'Astonishing' Cyber Espionage Threat from Foreign Governments: British Spy Chief
UK, US working together to counter Chinese cyber espionage.
June 25, 2012 — -- In a rare public speech, the head of Britain's domestic spy service said Monday that the West now faces an "astonishing" cyber espionage threat on an "industrial scale" from specific nation states.
"The extent of what is going on is astonishing," said Jonathan Evans, director general of MI5, "with industrial-scale processes involving many thousands of people lying behind both state-sponsored cyber espionage and organized cyber crime."
Though Evans did not name any countries, ABC News has separately learned from sources that the U.K., the U.S. and several European allies have a robust discussion underway on how to counter cyber espionage by perhaps the most significant state operator -- China.
Evans' speech on potential security threats to the West, delivered to English financial executives, came just one month before the 2012 Summer Olympics begin in London.
"The Games present an attractive target for our enemies and they will be at the centre of the world's attention in a month or so," said Evans. "No doubt some terrorist networks have thought about whether they could pull off an attack."
While Osama Bin Laden may be dead, he said, "in back rooms and cars on the streets of this country there is no shortage of individuals talking about wanting to mount terror attacks here."

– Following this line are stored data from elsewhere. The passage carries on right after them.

Simulation summary

wurtzite aluminum nitride [P6₃mc], (C(N)–B(Al)) defect complex by PBE0 (remark: B_Al–C_N(+5) has rearranged away from the named sites; B_Al–C_N(+5) may not be converged; B_Al–C_N(+3) has rearranged away from the named sites) -> (5+/3+) defect level above the top of the valence band 0.87 eV
beta-gallium oxide, (Oᵢ–Al(Ga)) defect complex by r2SCAN -> (+/0) defect level above the top of the valence band 0.63 eV, (0/2-) defect level above the top of the valence band 2.31 eV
{"compound": "InGaAl4N6", "space_group": "Pm", "method": "LDA", "remark": "doubtful: it includes the strain energy of another functional's geometry", "energy of mixing from GaAl2N3 and InAl2N3 in the Pm structure [meV/atom]": 10.70}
Computed values

- a-SiO$_{2}$ with a surface OH coverage of 4.1 per nm², reaction O-H* + MoO2Cl2 → O-MoO2Cl* + HCl at a full inhibitor layer of butyl(dimethylamino)dimethylsilane (bound by SiMe2(nBu)(NMe2) + H* → SiC6H15* + C2H7N; 2.1 per nm²), less one molecule per cell,, 1.45 nm² supercell: rev-vdW-DF2//r2SCAN+rVV10 (remark: not checked against measurements; one patch of a glass that a learned potential made; the slab has a lower form) ΔE‡ relative to the separated reactants 0.19 eV, activation barrier from the adsorbed state 0.72 eV, E(adsorbed products) − E(separated reactants) -0.31 eV, reaction energy to the fully separated products, referenced to the separated reactants 0.03 eV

At the r²SCAN+rVV10 level, ordered Sr0.5Ca0.5Be2As2 (P4/mmm) shows a formation energy of -0.71 eV per atom.
At the RPBE level, Pd/Rh(111) under −1.3% strain shows a d-band centre of -2.22 eV, a lowest exchange energy with the second layer of 0.55 eV and a height of OH above the scaling line of 0.11 eV.
According to vdW-DF-cx, Cs2GeCl6 (Fm-3m) has a volume of 29.4 Å³ per atom. In the lab, Cs2GeCl6 (Fm-3m) shows a volume of 29.56 Å³/atom (diffraction).
According to r²SCAN, the (111) surface plane of InPd2Y (Fm-3m) has a surface energy of 1.37 J/m².
According to r²SCAN, the (001) surface plane of Al3BaRbSi (P4/nmm) has a work function of 1.51 eV.
At the r²SCAN level, Ni2LaSrN2 (Pmn21) shows a volume of 17.1 Å³ per atom.
According to r²SCAN, Ba2CaH6 (P-3) has a density of 3.55 g/cm³, an energy above competing phases of 31 meV/atom and a cohesive energy of 2.86 eV/atom.
At the r²SCAN level, Ni4AcCa (P6/mmm) shows a formation energy of -0.12 eV per atom.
DFT results

formula & symmetry & system & functional & volume [Å³/atom] \\
\hline
Co$_4$As$_3$PSeS$_3$ & R3, #146 & - & hybrid DFT (HSE06) & 14.3 \\
CuAu-ordered Ga$_{0.5}$Al$_{0.5}$N & - & 12 GPa & DFT (r2SCAN) & 10.3 \\
CBrN & Pmmn, #59 & 8 GPa & r²SCAN+D3(BJ) & 15.8 \\
CuPtW & P4/nmm, #129 & - & DFT (PBEsol) & 14.0 \\
Al$_3$Ga$_3$B$_2$As$_8$ & R3m, #160 & - & DFT (PBEsol) & 20.4 \\
Sn3Ge2S10 & P-3m1 & - & r²SCAN+rVV10 & 21.8 \\
Ga$_3$La$_2$Ca & P4/mmm, #123 & - & r²SCAN+SOC & 26.0 \\
B2 IrAl & - & - & DFT (LDA) & 13.1 \\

Formula, Symmetry, Method, Long-wavelength refractive index (mean over directions)
Y3In3Se2S4, P1, DFT (r2SCAN), 2.698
crystal	symmetry	system	theory	remark	harmonic mean of the directional hole effective masses [m₀]
Cs2PdF6	Fm-3m	on the lattice of Fr2PdF6	SCAN+rVV10	doubtful	5.573
C10H14O4Pt	P-1	-0.8% biaxial strain in the (001) plane	r²SCAN+rVV10	doubtful	2.008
Computed values

r2SCAN meta-GGA run on Y4ZrIr5 (P4/mmm) finished: unscreened Drude plasma energy = 4.20 eV, lowest unscreened intraband plasma energy over electric-field directions = 3.37 eV, lowest volume plasmon energy Ep = 11.74 eV, quasi-static Q_LSPR (−ε1/ε2) at 633 nm = 0.51, αs (opaque sample) = 39 %, luminous transmittance of a 10 nm thick film = 41 %
r2SCAN meta-GGA run on Y7CuS5 (Cmcm) finished: ħω_p = 2.83 eV, r.m.s. Fermi speed = 3.65 ×10⁵ m/s, bulk resistivity × electron mean free path = 24.1 ×10⁻¹⁶ Ω m², lowest free-carrier plasma energy = 2.30 eV, largest principal value of ωp = 3.32 eV, resistivity × MFP along the best axis = 18.1 ×10⁻¹⁶ Ω m²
Computed values

## (31-2)-oriented B2KO6Sb surface in Cc
DFT-r2SCAN results
γ_surf: 0.9 J/m²

## B20 ruthenium monosilicide
DFT-HSE06 results
volume per atom: 13 Å^3/atom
First-principles data

Task: estimate the r²SCAN result for the exchange of a solute Ta atom with a neighboring Ag vacancy in Ag (Fm-3m) (jump vector (0, 0.5, 0.5) in fractional coordinates, jump length 2.9 Å) (remark: not checked against measurements; not relaxed in its magnetic state).
Answer: activation barrier for the jump 0.83 eV

Task: estimate the RPBE result for the jump of one solute Zn atom into a neighboring Ru vacancy in Ru (P63/mmc) (2.7 Å jump with fractional vector 1, 1, 0) (remark: not checked against measurements).
Answer: activation barrier for the jump 0.80 eV

Q: What does r²SCAN give for the exchange of a solute Rh atom with a neighboring Nb vacancy in Nb (Im-3m) (jump vector (0.5, 0.5, 0.5) in fractional coordinates, jump length 2.86 Å) (remark: not checked against measurements)?
A: The activation barrier for the jump is 1.30 eV.

Q: What does r²SCAN give for the exchange of a solute Sb atom with a neighboring Ta vacancy in Ta (Im-3m) (jump vector (0.5, 0.5, 0.5) in fractional coordinates, jump length 2.86 Å) (remark: not checked against measurements)?
A: The activation barrier for the jump is 0.73 eV.

Q: What does r²SCAN give for the exchange of a solute Cu atom with a neighboring Mo vacancy in Mo (Im-3m) (jump vector (0.5, 0.5, 0.5) in fractional coordinates, jump length 2.73 Å) (remark: not checked against measurements)?
A: The activation barrier for the jump is 0.62 eV.

Q: What does RPBE give for the exchange of a solute Pt atom with a neighboring Al vacancy in Al (Fm-3m) (jump vector (0, 0.5, 0.5) in fractional coordinates, jump length 2.83 Å) (remark: not checked against measurements)?
A: The activation barrier for the jump is 0.83 eV.

Task: estimate the r²SCAN result for the exchange of a solute Ni atom with a neighboring Cu vacancy in Cu (Fm-3m) (jump vector (0, 0.5, 0.5) in fractional coordinates, jump length 2.53 Å) (remark: not checked against measurements).
Answer: activation barrier for the jump 1.02 eV

Task: estimate the r²SCAN result for the jump of one host Al atom into a neighboring Al vacancy in IrAl (Pm-3m) (2.99 Å jump with fractional vector 1, 0, 0) (remark: not checked against measurements).
Answer: activation barrier for the jump 2.46 eV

rhombohedral NbBiLi2O6 in R3, No. 146, ε_[0001] = +1%, uniaxial
functional: GGA-PBEsol
me*: 0.75 m_0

Formula & Symmetry & System & experiment & Functional & Remark & Result \\
\hline
Cs$_{2}$FI & P4/mbm, No. 127 & (100) slab, 13.1 Å film & - & PBEsol & - & ionization energy 3.48 eV \\
CrMnSe2 & P-3m1 & - & - & PBE & not the ground state & net moment 1.88 μB/atom \\
SiO$_{2}$ & R32, No. 155 & Al$_{\mathrm{Si}}$ center, 1 in 9 & - & PET-OMat-S (machine-learned potential) & - & substitution energy 2.03 eV \\
ordered Sn$_{0.6}$Si$_{0.4}$ & Cm, No. 8 & - & - & PET-OMat-S (machine-learned potential) & - & volume 29.6 Å³/atom \\
1T-SnSe$_{2}$ & - & ultrathin sheet, 3 layers & SnSe2 (P-3m1): electron affinity = 5.18 eV (n-type) & PBE+D3 & - & electron affinity 5.25 eV \\
ordered CdSe$_{0.5}$Te$_{0.5}$ & R3m, No. 160 & (11$\bar{2}$0) slab, 9.1 Å film & - & PBE & - & ionization energy 5.50 eV \\
HfTiN & Cmmm, No. 65 & (010) slab, 11.2 Å film & - & r2SCAN & - & mean distance to the nearest neighbour 2.127 Å; distance between the film's outermost nuclei 10.33 Å; shortest distance between two atoms 2.084 Å \\
HgZnSeTe & P3m1 & (11-20) surface, 4.3 Å film & - & HSE06 & - & electron affinity 3.23 eV \\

Computed values

Formula  Space group  Method  Remark  Long-wavelength transverse optical (TO) phonon frequency [cm⁻¹]
YVO4  I41/amd  DFT-HSE06  the highest polar mode's  828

alpha-Ti (space group P63/mmc), (0001) surface, 11.5 Å film; DFT-PBE; WF 4.49 eV [measured: work function 4.45 eV ((0001) face)]
AlP, (110) film, about 10 Å thick, with As for the outermost P; DFT-r2SCAN; electron affinity 4.64 eV
InB2N3 (space group P6_3/mcm, No. 193); DFT (LDA); length of lattice vector a 4.849 Å; c lattice constant 6.966 Å
silica (space group Pna2_1, No. 33), (010) face, 10.6 Å thick layer; DFT-PBEsol; average nearest-neighbor distance ⟨dNN⟩ 1.596 Å; slab thickness between the outermost nuclei 9.472 Å; shortest interatomic distance 1.520 Å
Zn6Te5Se (space group P31m); HSE03; calculated largest gap near EF 1.873 eV; calculated highest occupied to lowest unoccupied eigenvalue gap 1.873 eV
vacancy-ordered double perovskite cesium tellurium iodide, (111) face, 20.1 Å thick layer; DFT-r2SCAN; calculated direct gap Eg,dir 1.713 eV
PtPdGeSi (space group Pmn21), Ga substituting for Ge, 12.5% Ga; DFT-PBEsol; near-Fermi-level density of states (DOS, window half-width ≈ 0.4 eV) 0.264 states/eV per atom
W3TiSi2C6 (space group P31m, No. 157); DFT-r2SCAN; near-Fermi-level density of states (DOS, window half-width ≈ 0.4 eV) 0.393 states/eV per atom
B27 iron monoboride, (001) face, 8.0 Å thick layer; DFT-PBE; WF 4.71 eV [measured: FeB (Pnma): work function 3.6 eV]
zinc-blende cadmium oxide, (110) face, 10.9 Å thick layer; PBE+D3(BJ); VBM depth below vacuum 5.67 eV
BiSbSTe2 (space group R3m); PBE+D3(BJ); volume per atom 29.5 A^3/atom
TaMo (space group Cmmm, No. 65), (100) face, 9.7 Å thick layer; DFT-r2SCAN; WF 3.83 eV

PBEsol on HSE06 geometries gives Fe on Ti's site in rutile TiO2 [P42/mnm] (charge 0, spin 2, about D2h symmetry, nucleus: Ti with 6 O at 1.93 to 1.99 Å, 2.9 Å from the atom with the most spin, mean of 2 alike) (remark: not checked against measurements) a ⁴⁷Ti quadrupolar coupling constant of -19.1 MHz.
ThLi2N2 [P-3m1, trigonal] | r²SCAN | calculated minimum direct band gap 2.77 eV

The U.K. has had 43 terror plots or incidents since 2001, authorities said, numbers that are similar to those in the U.S. All since 2005 have been thwarted and several had also been aimed at the U.S., including the recent "printer bomb plot."
Evans said preparation for the Olympics had gone well, and that the Olympics, even if an "attractive" target, would not be an "easy target."
"There is no such thing as guaranteed security," he said. "But I think that we shall see a successful and memorable Games this summer in London."
However, said Evans, "as the government said after the Brighton bombing in 1984 [an IRA attack that narrowly missed British Prime Minister Margaret Thatcher], the terrorist only has to get lucky once."
Though U.K. retains the pound as its national currency, Evans singled out the likely rise of political extremism as a result of the "Euro" crisis as a potential threat to the financial community in The City of London -- a mile-square independent jurisdiction within London.
He also pointed out three past national security risks to the financial sector-- all from the U.S. -- the World Trade Center attack in 2001, the almost forgotten bombing of the same towers in 1993, and the anarchist bomb attack on J.P. Morgan's bank in 1920.
"If I may be allowed a Rumsfeld moment," he said, "there are of course the uncertainties we can be certain about -- like terrorism, cyber security challenges and hostile intelligence activities by states. But there are also things we remain uncertain about." During a 2002 press conference, then U.S. Defense Secretary Donald Rumsfeld made a famous distinction between "known knowns," "known unknowns," and "unknown unknowns."